See below for specific configuration information for each handler.

databases:
  postgres: # Database type 
    main_postgres: # Database identifier
      # Configuration (see below for further information on specific databases)
      username: username
      password: password
      host: host
      port: port

      # Optionally specify storage and notifiers to use
      # You can specify them by type or identifier
      # Use a string for a single specifier, a list for multiple specifiers
      storage_providers:
        - s3
        - secondary_dropbox
      notifiers: slack

  redis:
    main_redis:
      password: password
      host: host
      port: port
      # No specified storage and notifiers, so all storage and notifiers are used

storage:
  s3: # Storage type
    main_s3: # Storage identifier
      bucket: bucket
      endpoint: s3.endpoint.com
    secondary_s3:
      bucket: bucket
      endpoint: s3.another_endpoint.com
  dropbox:
    main_dropbox:
      access_token: XXXXXXXXXXX
    secondary_dropbox:
      access_token: XXXXXXXXXXX

notifiers:
  discord: # Notifier type
    main_discord: # Notifier identifier
      webhook: https://discord.com/api/webhooks/797541821394714674/lzRM9DFggtfHZXGJTz3yE-MrYJ-4O-0AbdQg3uV2x4vFbu7HTHY2Njq8cx8oyMg0T3Wk
  slack:
    main_slack:
      webhook: https://hooks.slack.com/services/XXXXXXXXXXX/XXXXXXXXXXX/XXXXXXXXXXXXXXXXXXX

retention_days: 7

# Optional filename format configuration
filename_format: "{database_id}_blackbox_{date}"  # Default format
date_format: "%d_%m_%Y"  # Default: DD_MM_YYYY

Filename Format Configuration

You can customize the format of backup filenames using the filename_format and date_format configuration options:

  • filename_format: Template for the backup filename. Use {database_id} and {date} as placeholders.
  • date_format: Python strftime format for the date portion of the filename.

Examples

# Default format: mydb_blackbox_25_12_2024.sql
filename_format: "{database_id}_blackbox_{date}"
date_format: "%d_%m_%Y"

# Custom format: backup_mydb_2024-12-25.sql  
filename_format: "backup_{database_id}_{date}"
date_format: "%Y-%m-%d"

# Enterprise format: mydb_backup_20241225_daily.sql
filename_format: "{database_id}_backup_{date}_daily"
date_format: "%Y%m%d"

Note: The rotation system supports both legacy and custom filename formats to ensure existing backups continue to be managed properly during the transition.
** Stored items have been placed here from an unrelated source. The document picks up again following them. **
Crystal; Space group; observed; Method; V/N [Å³/atom]
rhombohedral IrPt₂AgO₆; R3, rhombohedral; -; HISS+SOC; 11.3
InAl4P3As2; Imm2; -; PET-MAD-S 1.6 (machine-learned potential); 22.4
triclinic Al₇P₄Sb₂As; P1, triclinic; -; revTPSS; 23.1
orthorhombic Ba₂ZnBi₂; Ibam, orthorhombic; volume 36.96 Å³/atom (200 K, diffraction); PET-OMat-S (machine-learned potential); 39.0
trigonal Fe₂Te; P3̄m1, trigonal; -; rVV10; 18.3
orthorhombic Ti₆MoCo₅; Cmmm, orthorhombic; -; MACE-MPA-0 (machine-learned potential); 13.6
orthorhombic Ag₃BiTe₄; Pmn2₁, orthorhombic; -; PBEsol; 32.4
hexagonal TiPdIn; P6̄2m, hexagonal; -; LDA; 16.5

Computed values

We ran r2SCAN meta-GGA on BaNi6B4 [No. 164] and found that its volume-normalised absorption cross-section of a small spherical particle in water over 400–700 nm is 20 μm²/μm³ and its volume-normalised absorption cross-section of a small spherical particle in water over 700–1350 nm is 7.0 μm²/μm³.

We ran r2SCAN meta-GGA on BaRh2Cu [No. 166] and found that its volume-normalised absorption cross-section of a small spherical particle in water over 400–700 nm is 15 μm²/μm³ and its volume-normalised absorption cross-section of a small spherical particle in water over 700–1350 nm is 3.8 μm²/μm³.

We ran r2SCAN meta-GGA on Ca2Pd [P-62m] and found that its volume-normalised absorption cross-section of a small spherical particle in water over 400–700 nm is 38 μm²/μm³ and its volume-normalised absorption cross-section of a small spherical particle in water over 700–1350 nm is 5.8 μm²/μm³.

We ran r2SCAN meta-GGA on SrPd2Al [P63/mmc] and found that its volume-normalised absorption cross-section of a small spherical particle in water over 400–700 nm is 33 μm²/μm³ and its volume-normalised absorption cross-section of a small spherical particle in water over 700–1350 nm is 5.7 μm²/μm³.

When Y2PdPt3In2 [P3m1] is calculated with r2SCAN meta-GGA, the volume-normalised absorption cross-section of a small spherical particle in water over 400–700 nm is 23 μm²/μm³ and the volume-normalised absorption cross-section of a small spherical particle in water over 700–1350 nm is 5.8 μm²/μm³.

We ran r2SCAN meta-GGA on V4C3As [No. 194] and found that its volume-normalised absorption cross-section of a small spherical particle in water over 400–700 nm is 15 μm²/μm³ and its volume-normalised absorption cross-section of a small spherical particle in water over 700–1350 nm is 3.5 μm²/μm³.

When MgIn5 [Cmmm] is calculated with r2SCAN meta-GGA, the volume-normalised absorption cross-section of a small spherical particle in water over 400–700 nm is 3.2 μm²/μm³ and the volume-normalised absorption cross-section of a small spherical particle in water over 700–1350 nm is 0.85 μm²/μm³.

When Y3Ru2Ga3 [No. 63] is calculated with r2SCAN meta-GGA, the volume-normalised absorption cross-section of a small spherical particle in water over 400–700 nm is 17 μm²/μm³ and the volume-normalised absorption cross-section of a small spherical particle in water over 700–1350 nm is 4.8 μm²/μm³.

When Tm5Ru2 [C2/c] is calculated with r2SCAN meta-GGA, the volume-normalised absorption cross-section of a small spherical particle in water over 400–700 nm is 13 μm²/μm³ and the volume-normalised absorption cross-section of a small spherical particle in water over 700–1350 nm is 5.5 μm²/μm³.

When Zr8C4O3 [No. 12] is calculated with r2SCAN meta-GGA, the volume-normalised absorption cross-section of a small spherical particle in water over 400–700 nm is 24 μm²/μm³ and the volume-normalised absorption cross-section of a small spherical particle in water over 700–1350 nm is 5.7 μm²/μm³.

When Y2Ru3Ga [No. 166] is calculated with r2SCAN meta-GGA, the volume-normalised absorption cross-section of a small spherical particle in water over 400–700 nm is 15 μm²/μm³ and the volume-normalised absorption cross-section of a small spherical particle in water over 700–1350 nm is 3.9 μm²/μm³.

When Zr4Zn3 [I4/mmm] is calculated with r2SCAN meta-GGA, the volume-normalised absorption cross-section of a small spherical particle in water over 400–700 nm is 14 μm²/μm³ and the volume-normalised absorption cross-section of a small spherical particle in water over 700–1350 nm is 4.8 μm²/μm³.

We ran r2SCAN meta-GGA on Hf2Ta2Al3 [No. 191] and found that its volume-normalised absorption cross-section of a small spherical particle in water over 400–700 nm is 14 μm²/μm³ and its volume-normalised absorption cross-section of a small spherical particle in water over 700–1350 nm is 3.5 μm²/μm³.

We ran r2SCAN meta-GGA on Mg8RhIn2 [Immm] and found that its volume-normalised absorption cross-section of a small spherical particle in water over 400–700 nm is 11 μm²/μm³ and its volume-normalised absorption cross-section of a small spherical particle in water over 700–1350 nm is 4.6 μm²/μm³.

We ran r2SCAN meta-GGA on Mn3Ir [P4/mmm] and found that its volume-normalised absorption cross-section of a small spherical particle in water over 400–700 nm is 11 μm²/μm³ and its volume-normalised absorption cross-section of a small spherical particle in water over 700–1350 nm is 3.3 μm²/μm³.

When SrAgBi [No. 194] is calculated with r2SCAN+rVV10, the volume-normalised absorption cross-section of a small spherical particle in water over 400–700 nm is 11 μm²/μm³ and the volume-normalised absorption cross-section of a small spherical particle in water over 700–1350 nm is 1.9 μm²/μm³.

We ran r2SCAN meta-GGA on MgPdAu4 [No. 12] and found that its volume-normalised absorption cross-section of a small spherical particle in water over 400–700 nm is 24 μm²/μm³ and its volume-normalised absorption cross-section of a small spherical particle in water over 700–1350 nm is 4.3 μm²/μm³.

When BaYMg6 [No. 187] is calculated with r2SCAN meta-GGA, the volume-normalised absorption cross-section of a small spherical particle in water over 400–700 nm is 25 μm²/μm³ and the volume-normalised absorption cross-section of a small spherical particle in water over 700–1350 nm is 4.8 μm²/μm³.

When Hf2MnRh [No. 225] is calculated with r2SCAN meta-GGA, the volume-normalised absorption cross-section of a small spherical particle in water over 400–700 nm is 12 μm²/μm³ and the volume-normalised absorption cross-section of a small spherical particle in water over 700–1350 nm is 4.4 μm²/μm³.

When Sc2PtAu [P4/mmm] is calculated with r2SCAN meta-GGA, the volume-normalised absorption cross-section of a small spherical particle in water over 400–700 nm is 30 μm²/μm³ and the volume-normalised absorption cross-section of a small spherical particle in water over 700–1350 nm is 6.3 μm²/μm³.

When SrCaAgAu [No. 216] is calculated with r2SCAN meta-GGA, the volume-normalised absorption cross-section of a small spherical particle in water over 400–700 nm is 34 μm²/μm³ and the volume-normalised absorption cross-section of a small spherical particle in water over 700–1350 nm is 12 μm²/μm³.

We ran r2SCAN meta-GGA on ScFe4Zn8 [No. 139] and found that its volume-normalised absorption cross-section of a small spherical particle in water over 400–700 nm is 13 μm²/μm³ and its volume-normalised absorption cross-section of a small spherical particle in water over 700–1350 nm is 5.2 μm²/μm³.

When Ca2PtZn3Ga4 [No. 115] is calculated with r2SCAN meta-GGA, the volume-normalised absorption cross-section of a small spherical particle in water over 400–700 nm is 21 μm²/μm³ and the volume-normalised absorption cross-section of a small spherical particle in water over 700–1350 nm is 4.6 μm²/μm³.

When SrLaMgIn [P4mm] is calculated with r2SCAN meta-GGA, the volume-normalised absorption cross-section of a small spherical particle in water over 400–700 nm is 23 μm²/μm³ and the volume-normalised absorption cross-section of a small spherical particle in water over 700–1350 nm is 5.7 μm²/μm³.

When Ni4Zn3Al [P4/mmm] is calculated with r2SCAN meta-GGA, the volume-normalised absorption cross-section of a small spherical particle in water over 400–700 nm is 25 μm²/μm³ and the volume-normalised absorption cross-section of a small spherical particle in water over 700–1350 nm is 5.7 μm²/μm³.

When Ca3Pt2Ga3 [No. 63] is calculated with r2SCAN meta-GGA, the volume-normalised absorption cross-section of a small spherical particle in water over 400–700 nm is 26 μm²/μm³ and the volume-normalised absorption cross-section of a small spherical particle in water over 700–1350 nm is 6.1 μm²/μm³.

We ran r2SCAN meta-GGA on La2Mg2Ru [No. 139] and found that its volume-normalised absorption cross-section of a small spherical particle in water over 400–700 nm is 17 μm²/μm³ and its volume-normalised absorption cross-section of a small spherical particle in water over 700–1350 nm is 4.3 μm²/μm³.

When ZrRh2Au [No. 123] is calculated with r2SCAN meta-GGA, the volume-normalised absorption cross-section of a small spherical particle in water over 400–700 nm is 6.6 μm²/μm³ and the volume-normalised absorption cross-section of a small spherical particle in water over 700–1350 nm is 3.8 μm²/μm³.

When La2Zn17 [No. 166] is calculated with r2SCAN meta-GGA, the volume-normalised absorption cross-section of a small spherical particle in water over 400–700 nm is 9.8 μm²/μm³ and the volume-normalised absorption cross-section of a small spherical particle in water over 700–1350 nm is 3.5 μm²/μm³.

We ran r2SCAN meta-GGA on Rh6In5Ga [No. 65] and found that its volume-normalised absorption cross-section of a small spherical particle in water over 400–700 nm is 18 μm²/μm³ and its volume-normalised absorption cross-section of a small spherical particle in water over 700–1350 nm is 7.6 μm²/μm³.

When ordered InSb0.25As0.75 [No. 215] is calculated with r2SCAN+rVV10, the volume-normalised absorption cross-section of a small spherical particle in water over 400–700 nm is 8.1 μm²/μm³ and the volume-normalised absorption cross-section of a small spherical particle in water over 700–1350 nm is 1.4 μm²/μm³.

We ran r2SCAN meta-GGA on Pd4Pt5Ag2 [C2/m] and found that its volume-normalised absorption cross-section of a small spherical particle in water over 400–700 nm is 15 μm²/μm³ and its volume-normalised absorption cross-section of a small spherical particle in water over 700–1350 nm is 2.7 μm²/μm³.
Calculated properties

Experimentally, O2Zr (phase not stated) has a band gap of 5.8 eV (gate oxide). Calculations on polar orthorhombic O<sub>2</sub>Zr with HSE06@PBE yield a calculated band gap of 5.89 eV.

With DFT-r2SCAN, we obtain for ordered CoGa<sub>0.5</sub>Al<sub>0.5</sub> (space group P4/mmm) (+2% uniaxial deformation along [110]) a density of states within about 0.2 eV of the Fermi level of 0.472 states/eV per atom and a mean Fermi velocity of 2.413 10⁵ m/s.

With DFT-PBE, we obtain for CSi9 (space group R3m) a density of 2.381 g/cm³, a mean distance to the nearest neighbour of 2.227 Å, a lattice constant a of 3.730 Å, a lattice constant c of 45.99 Å and a mean distance from the C site to its 4 nearest neighbours of 2.148 Å.

Calculations on ordered Ge<sub>0.75</sub>Si<sub>0.25</sub>O<sub>2</sub> (space group C2) (+0.8% (010) biaxial strain) with DFT-PBE yield a hole mass (harmonic mean over directions) of 2.983 m_e, an energy relative to the unstrained cell of 0.098 meV/atom and a mean in-plane stress, positive in tension of 0.371 GPa.

With DFT-PBEsol, we obtain for Pb2CoZnS4 (space group P4/mmm) a density of 5.759 g/cm³, a mean distance to the nearest neighbour of 2.362 Å, a lattice constant a of 4.420 Å, a lattice constant c of 9.841 Å and a mean distance from the S site to its first shell of neighbours of 2.183 Å.

With DFT-PBEsol, we obtain for Hf<sub>2</sub>S<sub>7</sub>SeSn<sub>2</sub> (space group P1) (+1% (001) biaxial strain) a volume of 20.4 Å³/atom.

Calculations on MgTiO3 (space group P4mm) (at 10 GPa) with PBE+U yield a mean electron effective mass of 0.46 m_e.

Calculations on CoInNi (space group P3m1) (+3% (0001) biaxial strain) with DFT-PBE yield a density of states within about 0.2 eV of the Fermi level of 1.042 states/eV per atom, a spin polarisation near the Fermi level of -50.12 % and a largest spin moment on one atom of 1.110 μB.

Calculations on CoFe<sub>2</sub>Ni<sub>4</sub>Pd (space group Pmmm) with EAM (force field) yield a volume of 11.7 Å³/atom.

Calculations on InSn (space group Pm-3m) with PW91 yield a volume of 27.8 Å³/atom.

With rVV10, we obtain for Al<sub>4</sub>S<sub>2</sub>SeTe (space group P3m1) (P = 1.5 GPa) (remark: doubtful) a mean electron effective mass of 0.59 m_e.

Calculations on Cs<sub>2</sub>I<sub>3</sub>Rb (space group I4/mmm) with SevenNet-l3i5 (machine-learned potential) (remark: without LO-TO splitting) yield a highest zone-center phonon frequency of 61 cm-1.

With DFT-PBE, we obtain for Co<sub>2</sub>Fe<sub>3</sub>MnNi<sub>2</sub> (space group Fmmm) (+2% (001) biaxial strain) (remark: doubtful) a net magnetic moment of 2.06 μB/atom.

With DFT-PBE, we obtain for CrGaLa (space group P2<sub>1</sub>/c) a formation energy of -0.06 eV/atom.

With PBE+D3(BJ), we obtain for Hf<sub>2</sub>I<sub>3</sub>P<sub>3</sub> (space group Pm) (ε<sub>biax</sub> = +1.6% in the (001) plane, all other strains zero) a mean distance to the nearest neighbour of 2.628 Å, a shortest distance from Hf to its first shell of neighbours of 2.519 Å and a longest distance from Hf to its first shell of neighbours of 2.572 Å.

With SevenNet-l3i5 (machine-learned potential), we obtain for Mn<sub>4</sub>O<sub>8</sub>Sr (space group R-3m) a volume of 14.5 Å³/atom.

With DFT-PBE, we obtain for CoGe<sub>2</sub>Pd (space group P2<sub>1</sub>) (keeping the RuPdGe<sub>2</sub> lattice) a calculated band gap of 0.00 eV.

With MACE-MPA-0 (machine-learned potential), we obtain for NiSi<sub>4</sub>Ta<sub>3</sub> (space group Pm) a shear modulus (Hill average) of 63.41 GPa and a Young's modulus (Hill average) of 172.1 GPa.

With AM05, we obtain for HfSi (space group Cmmm) (keeping the TiSi lattice) a mean Fermi velocity of 6.953 10⁵ m/s.

With DFT-PBE, we obtain for VNb2TaO8 (space group P2/m) (-1.5% biaxial strain in the (100) plane, other dimensions held) (remark: doubtful) a density of states within about 0.4 eV of the Fermi level of 0.446 states/eV per atom, a largest spin moment on one atom of 1.466 μB, an energy relative to the unstrained cell of 7.580 meV/atom and a mean in-plane stress, positive in tension of -6.557 GPa.

Calculations on Cu<sub>3</sub>MgO<sub>4</sub> (space group Amm2) with DFT-r2SCAN yield a density of states within about 0.2 eV of the Fermi level of 0.607 states/eV per atom, a spin polarisation near the Fermi level of -72.73 % and a largest spin moment on one atom of 0.610 μB.

Calculations on LaPd<sub>5</sub> (space group P6/mmm) (+1.5% (0001) biaxial strain) with DFT-PBE (remark: doubtful) yield an energy relative to the unstrained cell of 5.304 meV/atom.

With DFT-r2SCAN, we obtain for ordered In<sub>0.8</sub>Al<sub>0.2</sub>N (space group R3m) a volume of 14.6 Å³/atom.

With DFT-PBE, we obtain for LuAg2GaO4 (space group C2/m) a mean electron effective mass of 0.33 m_e.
Calculated properties

bare Ru(0001), dicarbonyl(cyclopentadienyl)(ethyl)ruthenium adsorbed on a full inhibitor layer of (dimethylamino)trimethylsilane (bound by SiMe3(NMe2) → SiC5H14N* + ½ H2; 1.9 per nm²), 1.57 nm² cell
functional: transition-state theory on r2SCAN+rVV10
remark: not checked against measurements; with estimated vibrations
log10 of the first-order rate constant for molecular desorption in s⁻¹ at 150 °C: 12.4

a-InZnO (In:Zn = 1:1), O atom (neighbours Zn at 1.94 Å (which has 4 O), In at 2.05 Å (5 O), Zn at 2.16 Å (4 O), In at 2.23 Å (6 O); 2.89 Å from the defect) at an O vacancy holding one H (charge +1; as H on metal; the missing O was bonded to 1 In and 3 Zn; nearest metals Zn at 1.9 Å, Zn at 2.0 Å, Zn at 2.2 Å, In at 2.4 Å and Zn at 3.0 Å)
functional: LAK on r2SCAN geometries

Blackbox will look for this file in the root folder by default, however you can provide an alternative config file path by creating an environment variable called BLACKBOX_CONFIG_PATH, and set it to the absolute path of the file.

export BLACKBOX_CONFIG_PATH=/var/my/favorite/fruit/blackbox.yaml

You can also specify the location of this file when using the blackbox cli command.

blackbox --config=/path/to/blackbox.yaml

Environment Variables

The blackbox.yaml will ✨ magically interpolate ✨ any environment variables that exist in the environment where blackbox is running. This is very useful if you want to keep your secrets in environment variables, instead of keeping them in the config file in plaintext.

Example

Imagine your current config looks like this, but you want to move the username and password into environment variables.

databases:
  postgres:
    main_postgres:
      username: lemonsaurus
      password: security-is-overrated
      host: localhost
      port: 5432

So we'll create two environment variables like these:

export POSTGRES_USERNAME=lemonsaurus
export POSTGRES_PASSWORD=security-is-overrated

And now we can make use of these environment variables by using double curly brackets, like this:

databases:
  postgres:
    main_postgres:
      username: { { POSTGRES_USERNAME } }
      password: { { POSTGRES_PASSWORD } }
      host: localhost
      port: 5432

Databases

Right now, this app supports MongoDB, PostgreSQL 7.0 or higher, MariaDB, Redis and local storage archiving. If you need support for an additional database, consider opening a pull request to add a new database handler.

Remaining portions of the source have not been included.